An oscilloscope is an electrical device that can convert sound waves into a visual display. A sound wave moving through air is actually a longitudinal wave. An oscilloscope changes the sound wave into a transverse wave that appears on a screen. Can you use the visual display of an oscilloscope to find out some basics about sound waves?

Doing the science

  1. Start the Modular Synthesizer Simulation by clicking on the "Sim" tab.
  2. Make sure that the sound is turned on and your volume is at an appropriate level on the device you’re viewing the simulation.
  3. Click the "D" key once (the second white key at the far left of the keyboard).
  4. Note and record in Table 1 the frequency of the sound that is displayed in the top middle portion of the screen.
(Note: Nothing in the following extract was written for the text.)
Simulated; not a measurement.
{"series": "Exchange of Me in SiMe3Z with H2O, in the gas", "what_changes": "the ligand Z, which stays", "about": "These values are gathered from the members' own records, and the series may have further members that aren't given here. A pair of members is compared in the methods that have both. The methods disagree on it if two put it in opposite orders, each by more than any stated margin, and it's otherwise too close to tell if one is within that margin. Signs are counted likewise. A percentage is null where the mean size is within the margin. Agreement between methods doesn't show that they're right.", "quantities": [{"quantity": "the reaction's enthalpy at 298 K, in kJ/mol", "methods_and_checks": ["Single points, in Gaussian bases, on PBE0-D3(BJ) structures, with shared vibrational and spin–orbit terms. CCSD(T) is in a triple-zeta basis, with MP2's correction to quadruple zeta. A member may never have been made. The check that follows covers only the members that are marked as within it. On 30 measured exchange enthalpies (nearly all the mean, per ligand, of replacing all of a centre's halides, methyls or hydrides with HF or water), ωB97M-V is off by a mean of 5 kJ/mol (11%), and passes the marks that were set beforehand."], "members": [{"member": "SiHMe3 (Z = H)", "note": "It's within the check.", "ωB97M-V": -98.9, "PBE0-D3(BJ)": -92.0, "r²SCAN-D4": -102.1, "ωB97M(2)": -99.7, "CCSD(T)": -100.0}, {"member": "SiMe4 (Z = Me)", "note": "It's within the check.", "ωB97M-V": -102.2, "PBE0-D3(BJ)": -95.3, "r²SCAN-D4": -105.7, "ωB97M(2)": -102.9, "CCSD(T)": -103.1}, {"member": "SiMe3Cl (Z = Cl)", "note": "It's within the check.", "ωB97M-V": -103.6, "PBE0-D3(BJ)": -96.9, "r²SCAN-D4": -107.7, "ωB97M(2)": -104.2, "CCSD(T)": -104.6}, {"member": "SiMe3(NMe2) (Z = NMe2, dimethylamido)", "note": "It's within the check.", "ωB97M-V": -112.4, "PBE0-D3(BJ)": -105.7, "r²SCAN-D4": -116.5, "ωB97M(2)": -113.3, "CCSD(T)": -113.5}, {"member": "SiMe3(NEt2) (Z = NEt2, diethylamido)", "note": "It's within the check.", "ωB97M-V": -112.2, "PBE0-D3(BJ)": -105.5, "r²SCAN-D4": -116.1, "ωB97M(2)": -113.2, "CCSD(T)": -113.4}, {"member": "SiMe3(NC4H8) (Z = NC4H8, pyrrolidino)", "note": "It's within the check.", "ωB97M-V": -110.4, "PBE0-D3(BJ)": -103.8, "r²SCAN-D4": -114.4, "ωB97M(2)": -111.1, "CCSD(T)": -111.4}, {"member": "SiMe3(NHSiMe3) (Z = NHSiMe3, trimethylsilylamido)", "note": "It's within the check.", "ωB97M-V": -111.6, "PBE0-D3(BJ)": -104.6, "r²SCAN-D4": -115.8, "ωB97M(2)": -112.6, "CCSD(T)": -112.6}, {"member": "SiMe3(OMe) (Z = OMe, methoxo)", "note": "It's within the check.", "ωB97M-V": -113.3, "PBE0-D3(BJ)": -106.3, "r²SCAN-D4": -116.7, "ωB97M(2)": -114.3, "CCSD(T)": -114.7}, {"member": "SiMe3(OEt) (Z = OEt, ethoxo)", "note": "It's within the check.", "ωB97M-V": -113.1, "PBE0-D3(BJ)": -106.1, "r²SCAN-D4": -116.6, "ωB97M(2)": -114.0, "CCSD(T)": -114.5}], "agreement": {"margin": 4.0, "all methods": {"on_each_member's_sign": {"agree": 9, "disagree": 0}, "on_each_pair's_order": {"agree": 19, "disagree": 0, "too_close_to_tell": 17}}, "PBE0-D3(BJ) against ωB97M-V": {"on_each_member's_sign": {"agree": 9, "disagree": 0}, "on_each_pair's_order": {"agree": 19, "disagree": 0, "too_close_to_tell": 17}, "mean_difference": 6.83, "mean_absolute_difference_as_percent_of_the_mean_size": 6.3, "mean_absolute_difference_in_changes_between_members_as_percent_of_their_mean_size": 3.0}, "r²SCAN-D4 against ωB97M-V": {"on_each_member's_sign": {"agree": 9, "disagree": 0}, "on_each_pair's_order": {"agree": 19, "disagree": 0, "too_close_to_tell": 17}, "mean_difference": -3.77, "mean_absolute_difference_as_percent_of_the_mean_size": 3.5, "mean_absolute_difference_in_changes_between_members_as_percent_of_their_mean_size": 7.1}, "ωB97M(2) against ωB97M-V": {"on_each_member's_sign": {"agree": 9, "disagree": 0}, "on_each_pair's_order": {"agree": 19, "disagree": 0, "too_close_to_tell": 17}, "mean_difference": -0.844, "mean_absolute_difference_as_percent_of_the_mean_size": 0.8, "mean_absolute_difference_in_changes_between_members_as_percent_of_their_mean_size": 2.9}, "CCSD(T) against ωB97M-V": {"on_each_member's_sign": {"agree": 9, "disagree": 0}, "on_each_pair's_order": {"agree": 19, "disagree": 0, "too_close_to_tell": 17}, "mean_difference": -1.12, "mean_absolute_difference_as_percent_of_the_mean_size": 1.0, "mean_absolute_difference_in_changes_between_members_as_percent_of_their_mean_size": 3.4}}}, {"quantity": "the saddle point's enthalpy over the separate reactants at 298 K, in kJ/mol", "methods_and_checks": ["Single points, in Gaussian bases, on PBE0-D3(BJ) structures, with shared vibrational and spin–orbit terms. CCSD(T) is in a triple-zeta basis, with MP2's correction to quadruple zeta. A member may never have been made. The check that follows covers only the members that are marked as within it. A check on 9 measured activation energies (of β-hydride elimination from alkyls of B, Al and Ga, and of the decay of SiH4, Si2H6 and GeH4) missed its marks, as only 5 gave a saddle in PBE0. With ωB97M-V added for such saddles, 9 of the same cases give one, and ωB97M-V is off by a mean of 10 kJ/mol (6.3%), and most on Si2H6, whose saddle lies under its products. Its changes between like molecules are 83% off, and too few are clear for a verdict. Any complex of the two reactants isn't calculated here. Where a Lewis acid meets a base such as NH3 or H2O, the barrier from their complex can be higher by 100 kJ/mol or more."], "members": [{"member": "SiHMe3 (Z = H)", "ωB97M-V": 188.7, "PBE0-D3(BJ)": 181.7, "r²SCAN-D4": 175.6, "ωB97M(2)": 196.4, "CCSD(T)": 197.7}, {"member": "SiMe4 (Z = Me)", "ωB97M-V": 196.9, "PBE0-D3(BJ)": 190.2, "r²SCAN-D4": 181.5, "ωB97M(2)": 204.0, "CCSD(T)": 205.3}, {"member": "SiMe3Cl (Z = Cl)", "ωB97M-V": 181.5, "PBE0-D3(BJ)": 173.5, "r²SCAN-D4": 166.4, "ωB97M(2)": 189.4, "CCSD(T)": 191.4}, {"member": "SiMe3(NMe2) (Z = NMe2, dimethylamido)", "ωB97M-V": 180.4, "PBE0-D3(BJ)": 173.8, "r²SCAN-D4": 163.9, "ωB97M(2)": 186.8, "CCSD(T)": 188.8}, {"member": "SiMe3(NEt2) (Z = NEt2, diethylamido)", "ωB97M-V": 183.2, "PBE0-D3(BJ)": 177.4, "r²SCAN-D4": 167.6, "ωB97M(2)": 188.8, "CCSD(T)": 189.6}, {"member": "SiMe3(NC4H8) (Z = NC4H8, pyrrolidino)", "ωB97M-V": 178.9, "PBE0-D3(BJ)": 172.4, "r²SCAN-D4": 162.9, "ωB97M(2)": 185.8, "CCSD(T)": 188.0}, {"member": "SiMe3(NHSiMe3) (Z = NHSiMe3, trimethylsilylamido)", "ωB97M-V": 179.8, "PBE0-D3(BJ)": 172.9, "r²SCAN-D4": 162.7, "ωB97M(2)": 185.7, "CCSD(T)": 187.0}, {"member": "SiMe3(OMe) (Z = OMe, methoxo)", "ωB97M-V": 177.8, "PBE0-D3(BJ)": 172.7, "r²SCAN-D4": 166.1, "ωB97M(2)": 185.3, "CCSD(T)": 186.5}, {"member": "SiMe3(OEt) (Z = OEt, ethoxo)", "ωB97M-V": 178.3, "PBE0-D3(BJ)": 173.4, "r²SCAN-D4": 167.1, "ωB97M(2)": 185.8, "CCSD(T)": 187.0}], "agreement": {"margin": 4.0, "all methods": {"on_each_member's_sign": {"agree": 9, "disagree": 0}, "on_each_pair's_order": {"agree": 15, "disagree": 0, "too_close_to_tell": 21}}, "PBE0-D3(BJ) against ωB97M-V": {"on_each_member's_sign": {"agree": 9, "disagree": 0}, "on_each_pair's_order": {"agree": 17, "disagree": 0, "too_close_to_tell": 19}, "mean_difference": -6.39, "mean_absolute_difference_as_percent_of_the_mean_size": 3.5, "mean_absolute_difference_in_changes_between_members_as_percent_of_their_mean_size": 17.4}, "r²SCAN-D4 against ωB97M-V": {"on_each_member's_sign": {"agree": 9, "disagree": 0}, "on_each_pair's_order": {"agree": 16, "disagree": 0, "too_close_to_tell": 20}, "mean_difference": -14.6, "mean_absolute_difference_as_percent_of_the_mean_size": 8.0, "mean_absolute_difference_in_changes_between_members_as_percent_of_their_mean_size": 37.6}, "ωB97M(2) against ωB97M-V": {"on_each_member's_sign": {"agree": 9, "disagree": 0}, "on_each_pair's_order": {"agree": 15, "disagree": 0, "too_close_to_tell": 21}, "mean_difference": 6.94, "mean_absolute_difference_as_percent_of_the_mean_size": 3.8, "mean_absolute_difference_in_changes_between_members_as_percent_of_their_mean_size": 14.8}, "CCSD(T) against ωB97M-V": {"on_each_member's_sign": {"agree": 9, "disagree": 0}, "on_each_pair's_order": {"agree": 15, "disagree": 0, "too_close_to_tell": 21}, "mean_difference": 8.42, "mean_absolute_difference_as_percent_of_the_mean_size": 4.6, "mean_absolute_difference_in_changes_between_members_as_percent_of_their_mean_size": 18.0}}}]}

Listen carefully to the note being played.
  5. Count and record in Table 1 the number of peaks (highest points on a wave) from the start of the wave to a time of 0.005 seconds. You might have to click the "D" key again if the sound wave disappears.
  6. Repeat steps 3 – 5 for the "F" key (the fourth white key from the left) and for the "B" key (the second white key from the right). Make sure to record your data in Table 1.

Table 1.


Frequency (Hz)

Number of Peaks

Relative Pitch




Do You Understand?

  1. What is the difference between a longitudinal and a transverse wave?

  2. Describe the relative pitch of the three keys you played ("D," "F," and "B")

  3. Describe the relationship between the pitch of a sound and the sound’s frequency.